- **Exercise**: According to the passage on the Mapuche trials, on what date did Werner Luchsinger and Vivianne Mackay die in a fire at their rural estate?

- **Document passage**:

BEGIN

To better understand the recent acts of violence, we should return to January 4th, 2013, when in circumstances that remain unclear, Werner Luchsinger and Vivianne Mackay died in a fire at their large rural estate. Luchsinger and Mackay were a land-owning family in the area. The press and the entire political establishment argued that this was a terrorist attack carried out by the Mapuche people. In an irregular judicial process, eleven Mapuche were named guilty, amongst them two traditional authorities (Machi) Celestino Córdova and Francisca Linconao. After an excessively long trial that has kept the Mapuche prisoners in pre-trial detention, the judge of the case rejected all of the presented evidence, arguing that he had doubts over the manner in which it was obtained.
Prior to this, the Luchsinger-Mackay family decided to appeal to the Constitutional Tribunal (in a petition process created during the dictatorship) for what amongst other things could imply the suspension of the trial for a year, keeping the political prisoners in a pre-trial prison until the beginning of the new trial. Thus, at the end of May of this year, eight of the eleven imprisoned Mapuche began a liquid only hunger strike.
On June 7th, four others joined the liquid only hunger strike, those whom were detained on June 10th of last year in Padre de Casas. They were accused under the anti-terrorism law of starting a fire that destroyed an Evangelical temple in that municipality. They all have solicited a fair trial of reasonable length, the removal of the anti-terrorist law charge, and the disuse of faceless witnesses, denouncing the illegality of the form and substance in the processes they must face.

END

- **Provided records**:
BEGIN

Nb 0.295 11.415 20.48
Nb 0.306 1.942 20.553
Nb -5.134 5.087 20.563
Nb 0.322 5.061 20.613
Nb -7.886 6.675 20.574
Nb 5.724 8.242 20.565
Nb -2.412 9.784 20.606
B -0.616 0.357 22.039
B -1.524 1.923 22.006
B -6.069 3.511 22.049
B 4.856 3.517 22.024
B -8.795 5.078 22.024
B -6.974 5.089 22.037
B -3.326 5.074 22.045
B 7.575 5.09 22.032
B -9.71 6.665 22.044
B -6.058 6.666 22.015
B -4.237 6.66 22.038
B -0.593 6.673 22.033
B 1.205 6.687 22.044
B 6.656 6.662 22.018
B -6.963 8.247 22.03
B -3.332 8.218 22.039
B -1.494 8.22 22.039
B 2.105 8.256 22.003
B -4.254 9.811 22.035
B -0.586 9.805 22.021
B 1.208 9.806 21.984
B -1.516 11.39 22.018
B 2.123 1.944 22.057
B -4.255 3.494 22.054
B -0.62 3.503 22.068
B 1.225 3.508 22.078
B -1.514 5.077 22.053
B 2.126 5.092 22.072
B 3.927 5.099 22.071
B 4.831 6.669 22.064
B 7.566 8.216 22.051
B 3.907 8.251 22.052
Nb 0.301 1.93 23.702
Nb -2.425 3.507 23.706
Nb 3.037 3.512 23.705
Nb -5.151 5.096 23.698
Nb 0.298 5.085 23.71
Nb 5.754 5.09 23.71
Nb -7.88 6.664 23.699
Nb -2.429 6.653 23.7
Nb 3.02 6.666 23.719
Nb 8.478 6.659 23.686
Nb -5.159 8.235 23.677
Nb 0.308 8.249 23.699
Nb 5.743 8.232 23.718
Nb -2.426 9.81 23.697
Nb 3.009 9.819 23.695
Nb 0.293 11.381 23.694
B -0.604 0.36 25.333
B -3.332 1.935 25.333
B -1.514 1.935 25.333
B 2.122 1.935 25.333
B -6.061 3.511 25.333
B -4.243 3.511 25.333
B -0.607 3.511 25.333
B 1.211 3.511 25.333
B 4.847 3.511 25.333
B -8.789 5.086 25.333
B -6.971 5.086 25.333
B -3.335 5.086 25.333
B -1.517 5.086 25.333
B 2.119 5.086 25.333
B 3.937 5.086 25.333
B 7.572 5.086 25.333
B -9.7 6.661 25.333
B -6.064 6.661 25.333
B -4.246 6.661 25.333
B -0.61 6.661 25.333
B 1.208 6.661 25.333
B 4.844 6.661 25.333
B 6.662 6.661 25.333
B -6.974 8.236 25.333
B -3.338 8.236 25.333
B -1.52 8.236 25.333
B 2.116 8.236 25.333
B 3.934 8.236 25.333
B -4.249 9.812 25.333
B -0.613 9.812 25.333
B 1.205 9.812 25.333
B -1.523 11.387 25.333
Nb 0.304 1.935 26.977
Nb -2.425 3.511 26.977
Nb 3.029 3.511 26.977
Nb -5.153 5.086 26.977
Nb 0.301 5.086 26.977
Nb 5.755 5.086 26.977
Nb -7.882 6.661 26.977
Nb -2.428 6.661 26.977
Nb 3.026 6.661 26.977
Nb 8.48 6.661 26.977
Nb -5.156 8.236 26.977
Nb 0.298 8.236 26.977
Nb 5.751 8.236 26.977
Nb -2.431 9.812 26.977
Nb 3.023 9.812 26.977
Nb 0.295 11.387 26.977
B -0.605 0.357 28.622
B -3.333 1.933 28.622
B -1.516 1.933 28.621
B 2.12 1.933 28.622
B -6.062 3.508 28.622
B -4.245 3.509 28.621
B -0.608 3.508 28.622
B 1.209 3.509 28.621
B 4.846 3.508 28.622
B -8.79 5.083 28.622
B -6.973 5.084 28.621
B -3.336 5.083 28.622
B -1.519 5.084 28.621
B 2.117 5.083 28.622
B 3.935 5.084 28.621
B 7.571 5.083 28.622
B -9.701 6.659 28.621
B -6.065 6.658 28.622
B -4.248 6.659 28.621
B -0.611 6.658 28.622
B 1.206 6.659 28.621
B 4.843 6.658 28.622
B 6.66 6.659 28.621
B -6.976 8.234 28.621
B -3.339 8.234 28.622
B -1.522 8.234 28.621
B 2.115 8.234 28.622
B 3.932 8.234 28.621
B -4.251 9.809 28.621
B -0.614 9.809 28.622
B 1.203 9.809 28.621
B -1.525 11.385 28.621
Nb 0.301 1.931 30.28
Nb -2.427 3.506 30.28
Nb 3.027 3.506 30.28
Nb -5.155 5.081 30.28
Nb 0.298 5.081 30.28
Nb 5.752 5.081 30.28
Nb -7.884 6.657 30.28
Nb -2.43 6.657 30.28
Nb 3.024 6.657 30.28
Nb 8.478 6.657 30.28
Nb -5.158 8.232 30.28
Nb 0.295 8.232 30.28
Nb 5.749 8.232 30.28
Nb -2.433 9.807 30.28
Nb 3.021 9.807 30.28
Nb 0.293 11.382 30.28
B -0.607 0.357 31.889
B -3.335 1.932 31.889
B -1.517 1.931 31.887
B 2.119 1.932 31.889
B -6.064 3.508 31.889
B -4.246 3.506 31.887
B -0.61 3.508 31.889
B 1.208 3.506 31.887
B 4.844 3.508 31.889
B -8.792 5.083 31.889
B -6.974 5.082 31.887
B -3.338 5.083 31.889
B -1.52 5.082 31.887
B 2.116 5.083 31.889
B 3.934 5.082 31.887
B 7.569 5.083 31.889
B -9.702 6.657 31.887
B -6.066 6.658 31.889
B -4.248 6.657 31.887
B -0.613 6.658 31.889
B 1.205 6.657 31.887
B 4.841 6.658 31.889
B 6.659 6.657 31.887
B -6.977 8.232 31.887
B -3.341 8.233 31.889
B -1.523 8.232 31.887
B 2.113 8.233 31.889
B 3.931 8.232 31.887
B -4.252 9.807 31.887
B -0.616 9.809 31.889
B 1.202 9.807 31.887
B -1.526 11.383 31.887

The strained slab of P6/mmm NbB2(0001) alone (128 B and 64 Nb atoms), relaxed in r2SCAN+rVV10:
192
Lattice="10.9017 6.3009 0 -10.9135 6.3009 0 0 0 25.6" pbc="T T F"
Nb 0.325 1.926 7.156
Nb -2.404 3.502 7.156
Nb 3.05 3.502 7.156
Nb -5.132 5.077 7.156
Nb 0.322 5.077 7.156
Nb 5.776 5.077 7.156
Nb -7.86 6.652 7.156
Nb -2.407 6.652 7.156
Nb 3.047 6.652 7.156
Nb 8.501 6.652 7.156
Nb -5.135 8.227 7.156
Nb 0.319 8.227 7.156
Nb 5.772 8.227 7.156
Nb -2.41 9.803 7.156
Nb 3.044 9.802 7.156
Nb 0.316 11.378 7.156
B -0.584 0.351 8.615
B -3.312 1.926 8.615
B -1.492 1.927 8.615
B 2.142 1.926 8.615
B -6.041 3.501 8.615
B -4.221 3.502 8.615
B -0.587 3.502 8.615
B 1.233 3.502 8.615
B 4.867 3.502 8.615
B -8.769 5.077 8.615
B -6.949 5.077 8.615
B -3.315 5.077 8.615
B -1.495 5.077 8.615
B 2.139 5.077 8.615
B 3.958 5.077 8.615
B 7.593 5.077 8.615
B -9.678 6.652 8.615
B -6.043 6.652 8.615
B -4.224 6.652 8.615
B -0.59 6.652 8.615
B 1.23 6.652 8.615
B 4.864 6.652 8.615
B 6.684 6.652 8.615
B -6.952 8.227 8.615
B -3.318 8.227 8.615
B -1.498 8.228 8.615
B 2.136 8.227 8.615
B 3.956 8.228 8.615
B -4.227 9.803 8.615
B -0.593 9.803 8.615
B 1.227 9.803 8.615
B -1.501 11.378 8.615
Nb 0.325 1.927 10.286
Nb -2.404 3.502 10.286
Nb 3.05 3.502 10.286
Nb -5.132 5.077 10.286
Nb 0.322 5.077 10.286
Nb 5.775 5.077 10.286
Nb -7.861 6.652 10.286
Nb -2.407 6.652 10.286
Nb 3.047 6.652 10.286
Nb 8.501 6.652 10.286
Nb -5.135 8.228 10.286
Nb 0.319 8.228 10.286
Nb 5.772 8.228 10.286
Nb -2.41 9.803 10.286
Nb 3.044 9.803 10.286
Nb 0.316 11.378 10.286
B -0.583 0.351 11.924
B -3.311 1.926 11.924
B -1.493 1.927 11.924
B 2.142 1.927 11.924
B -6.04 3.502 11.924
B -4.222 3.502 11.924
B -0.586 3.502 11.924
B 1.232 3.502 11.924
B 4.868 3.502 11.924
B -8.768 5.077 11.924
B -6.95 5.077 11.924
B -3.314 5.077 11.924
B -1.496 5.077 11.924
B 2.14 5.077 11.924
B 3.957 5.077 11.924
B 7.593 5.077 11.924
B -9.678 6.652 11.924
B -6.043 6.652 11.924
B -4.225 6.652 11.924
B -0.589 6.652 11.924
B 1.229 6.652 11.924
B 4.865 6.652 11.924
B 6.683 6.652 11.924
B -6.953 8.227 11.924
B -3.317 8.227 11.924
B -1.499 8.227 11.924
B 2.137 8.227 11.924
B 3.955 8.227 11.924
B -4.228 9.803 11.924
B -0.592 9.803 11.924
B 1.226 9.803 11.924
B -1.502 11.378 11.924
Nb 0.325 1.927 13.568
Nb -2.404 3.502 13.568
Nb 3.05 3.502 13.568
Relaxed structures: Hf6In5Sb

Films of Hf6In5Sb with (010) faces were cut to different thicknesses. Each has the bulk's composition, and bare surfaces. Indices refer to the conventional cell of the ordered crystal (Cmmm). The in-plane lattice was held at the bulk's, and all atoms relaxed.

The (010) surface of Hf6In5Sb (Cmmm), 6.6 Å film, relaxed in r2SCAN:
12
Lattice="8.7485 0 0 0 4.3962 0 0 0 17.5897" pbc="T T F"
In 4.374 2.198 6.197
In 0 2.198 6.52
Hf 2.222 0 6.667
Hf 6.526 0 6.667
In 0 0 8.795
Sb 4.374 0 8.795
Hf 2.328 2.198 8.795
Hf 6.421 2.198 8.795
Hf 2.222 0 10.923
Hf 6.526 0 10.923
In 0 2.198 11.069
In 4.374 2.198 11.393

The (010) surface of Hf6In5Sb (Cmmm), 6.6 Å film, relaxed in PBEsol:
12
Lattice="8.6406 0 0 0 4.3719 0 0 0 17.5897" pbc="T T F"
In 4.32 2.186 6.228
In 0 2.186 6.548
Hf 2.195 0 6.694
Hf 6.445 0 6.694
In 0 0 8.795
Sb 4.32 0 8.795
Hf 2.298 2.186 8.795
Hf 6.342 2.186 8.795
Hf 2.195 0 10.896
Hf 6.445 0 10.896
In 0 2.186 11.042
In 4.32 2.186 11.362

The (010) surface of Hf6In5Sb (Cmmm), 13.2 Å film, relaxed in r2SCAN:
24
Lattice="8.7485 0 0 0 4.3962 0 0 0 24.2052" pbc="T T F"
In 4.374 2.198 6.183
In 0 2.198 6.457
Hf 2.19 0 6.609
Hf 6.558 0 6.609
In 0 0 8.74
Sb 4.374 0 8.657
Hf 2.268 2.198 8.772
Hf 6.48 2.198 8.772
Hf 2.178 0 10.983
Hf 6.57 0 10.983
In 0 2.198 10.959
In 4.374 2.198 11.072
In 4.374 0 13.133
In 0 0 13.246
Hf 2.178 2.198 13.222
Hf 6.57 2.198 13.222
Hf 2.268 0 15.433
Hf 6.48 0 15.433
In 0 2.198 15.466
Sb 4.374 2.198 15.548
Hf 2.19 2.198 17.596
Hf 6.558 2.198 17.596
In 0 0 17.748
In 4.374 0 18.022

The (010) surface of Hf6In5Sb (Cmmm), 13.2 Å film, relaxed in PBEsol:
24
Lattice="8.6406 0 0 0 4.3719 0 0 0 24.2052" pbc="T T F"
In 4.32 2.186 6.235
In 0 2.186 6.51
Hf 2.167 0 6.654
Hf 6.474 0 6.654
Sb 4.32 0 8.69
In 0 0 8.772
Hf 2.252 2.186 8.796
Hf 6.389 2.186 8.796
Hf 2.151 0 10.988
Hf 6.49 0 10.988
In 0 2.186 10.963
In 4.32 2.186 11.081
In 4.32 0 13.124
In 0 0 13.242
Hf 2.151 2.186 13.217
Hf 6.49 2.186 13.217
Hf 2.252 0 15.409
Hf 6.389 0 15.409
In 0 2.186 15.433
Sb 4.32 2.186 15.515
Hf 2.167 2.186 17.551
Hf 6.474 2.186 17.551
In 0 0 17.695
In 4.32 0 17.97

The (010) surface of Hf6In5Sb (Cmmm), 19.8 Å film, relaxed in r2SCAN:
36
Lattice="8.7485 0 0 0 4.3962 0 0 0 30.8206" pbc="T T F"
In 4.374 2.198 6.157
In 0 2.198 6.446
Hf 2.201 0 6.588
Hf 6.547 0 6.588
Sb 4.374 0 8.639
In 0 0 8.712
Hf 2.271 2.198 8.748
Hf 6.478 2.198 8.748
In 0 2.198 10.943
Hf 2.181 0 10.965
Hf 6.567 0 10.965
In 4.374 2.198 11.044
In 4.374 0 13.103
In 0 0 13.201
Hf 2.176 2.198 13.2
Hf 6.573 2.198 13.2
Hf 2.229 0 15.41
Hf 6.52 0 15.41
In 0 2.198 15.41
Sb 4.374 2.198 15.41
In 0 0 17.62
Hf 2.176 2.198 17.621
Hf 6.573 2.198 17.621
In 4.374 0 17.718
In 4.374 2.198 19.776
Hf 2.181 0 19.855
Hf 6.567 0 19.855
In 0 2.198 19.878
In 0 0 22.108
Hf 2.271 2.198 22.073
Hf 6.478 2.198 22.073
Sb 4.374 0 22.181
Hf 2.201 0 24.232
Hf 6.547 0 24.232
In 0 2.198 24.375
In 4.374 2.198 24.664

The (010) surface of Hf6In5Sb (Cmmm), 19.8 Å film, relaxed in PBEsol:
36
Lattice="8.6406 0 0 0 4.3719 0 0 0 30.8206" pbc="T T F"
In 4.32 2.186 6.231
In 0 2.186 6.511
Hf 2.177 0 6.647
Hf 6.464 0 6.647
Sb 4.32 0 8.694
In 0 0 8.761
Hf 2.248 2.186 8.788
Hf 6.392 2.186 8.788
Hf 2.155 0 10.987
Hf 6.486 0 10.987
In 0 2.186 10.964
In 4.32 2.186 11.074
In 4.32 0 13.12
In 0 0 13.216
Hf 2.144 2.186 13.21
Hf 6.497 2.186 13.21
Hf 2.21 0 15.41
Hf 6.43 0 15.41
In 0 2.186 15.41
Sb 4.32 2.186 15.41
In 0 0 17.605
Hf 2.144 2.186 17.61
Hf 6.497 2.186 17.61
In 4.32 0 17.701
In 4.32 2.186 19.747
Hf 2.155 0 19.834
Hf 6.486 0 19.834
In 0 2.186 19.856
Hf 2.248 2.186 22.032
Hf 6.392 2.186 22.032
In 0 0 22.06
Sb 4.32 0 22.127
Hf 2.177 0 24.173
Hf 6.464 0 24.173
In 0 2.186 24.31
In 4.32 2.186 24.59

END
BEGIN

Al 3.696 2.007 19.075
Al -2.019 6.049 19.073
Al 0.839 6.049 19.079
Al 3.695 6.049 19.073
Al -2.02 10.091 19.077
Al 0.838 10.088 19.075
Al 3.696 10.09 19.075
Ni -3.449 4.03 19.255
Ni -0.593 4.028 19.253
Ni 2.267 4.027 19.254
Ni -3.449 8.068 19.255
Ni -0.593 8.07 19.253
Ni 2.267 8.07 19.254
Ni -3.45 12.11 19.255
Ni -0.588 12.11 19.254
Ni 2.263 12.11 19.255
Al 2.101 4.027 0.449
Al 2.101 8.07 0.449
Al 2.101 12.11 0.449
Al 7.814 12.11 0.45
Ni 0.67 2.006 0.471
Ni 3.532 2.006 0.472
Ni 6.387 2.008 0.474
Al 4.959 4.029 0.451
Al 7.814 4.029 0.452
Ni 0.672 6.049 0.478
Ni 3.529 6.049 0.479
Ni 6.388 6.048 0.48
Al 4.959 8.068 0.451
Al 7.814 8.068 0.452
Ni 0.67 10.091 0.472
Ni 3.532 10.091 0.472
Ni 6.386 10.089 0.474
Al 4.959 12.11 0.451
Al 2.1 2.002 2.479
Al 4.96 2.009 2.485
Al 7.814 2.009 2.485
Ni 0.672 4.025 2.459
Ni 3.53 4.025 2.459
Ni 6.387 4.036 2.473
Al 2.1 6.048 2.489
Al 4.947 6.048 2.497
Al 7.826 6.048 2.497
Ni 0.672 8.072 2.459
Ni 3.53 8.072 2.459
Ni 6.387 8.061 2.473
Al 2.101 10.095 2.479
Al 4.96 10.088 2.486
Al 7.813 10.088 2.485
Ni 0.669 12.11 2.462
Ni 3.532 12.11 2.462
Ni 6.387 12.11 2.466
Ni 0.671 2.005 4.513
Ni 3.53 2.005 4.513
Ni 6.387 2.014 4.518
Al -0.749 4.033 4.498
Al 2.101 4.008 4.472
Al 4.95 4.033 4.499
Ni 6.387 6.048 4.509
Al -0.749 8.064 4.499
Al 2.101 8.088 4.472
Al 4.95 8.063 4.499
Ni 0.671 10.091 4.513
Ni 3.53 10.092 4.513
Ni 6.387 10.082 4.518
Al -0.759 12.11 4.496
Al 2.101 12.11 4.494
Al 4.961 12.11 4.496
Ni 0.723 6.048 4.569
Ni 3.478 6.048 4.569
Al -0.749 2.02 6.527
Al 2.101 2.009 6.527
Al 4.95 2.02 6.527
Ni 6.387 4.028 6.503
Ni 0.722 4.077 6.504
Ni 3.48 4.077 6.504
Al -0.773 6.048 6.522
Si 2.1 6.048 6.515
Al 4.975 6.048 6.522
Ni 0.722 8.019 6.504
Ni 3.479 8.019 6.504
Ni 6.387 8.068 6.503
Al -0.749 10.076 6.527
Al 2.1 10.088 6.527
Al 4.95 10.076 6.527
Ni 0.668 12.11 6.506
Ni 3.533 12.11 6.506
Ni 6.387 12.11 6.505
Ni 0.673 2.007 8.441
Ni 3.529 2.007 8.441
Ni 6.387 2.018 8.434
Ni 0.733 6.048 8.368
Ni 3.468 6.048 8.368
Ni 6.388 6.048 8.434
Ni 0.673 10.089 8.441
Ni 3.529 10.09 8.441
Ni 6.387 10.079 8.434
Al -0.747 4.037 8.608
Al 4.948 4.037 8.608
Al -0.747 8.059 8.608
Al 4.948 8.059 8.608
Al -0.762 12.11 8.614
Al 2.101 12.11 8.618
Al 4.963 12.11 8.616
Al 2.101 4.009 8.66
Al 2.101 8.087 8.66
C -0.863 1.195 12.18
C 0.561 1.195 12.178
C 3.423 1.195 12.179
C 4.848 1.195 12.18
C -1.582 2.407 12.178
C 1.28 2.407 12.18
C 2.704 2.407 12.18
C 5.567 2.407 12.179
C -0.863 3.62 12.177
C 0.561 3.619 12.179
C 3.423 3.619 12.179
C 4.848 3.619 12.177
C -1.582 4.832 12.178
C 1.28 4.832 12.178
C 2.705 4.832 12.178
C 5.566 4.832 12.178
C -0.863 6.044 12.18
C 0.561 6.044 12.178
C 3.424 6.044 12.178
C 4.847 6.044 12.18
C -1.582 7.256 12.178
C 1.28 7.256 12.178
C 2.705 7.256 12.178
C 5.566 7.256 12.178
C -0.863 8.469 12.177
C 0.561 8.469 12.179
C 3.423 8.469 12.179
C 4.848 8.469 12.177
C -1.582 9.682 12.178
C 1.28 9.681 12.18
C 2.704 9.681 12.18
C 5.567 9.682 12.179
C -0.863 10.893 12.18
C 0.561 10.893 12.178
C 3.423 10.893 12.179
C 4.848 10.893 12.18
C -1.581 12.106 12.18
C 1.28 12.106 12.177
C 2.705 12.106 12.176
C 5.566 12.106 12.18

END

- **Solution for this task**: January 4th, 2013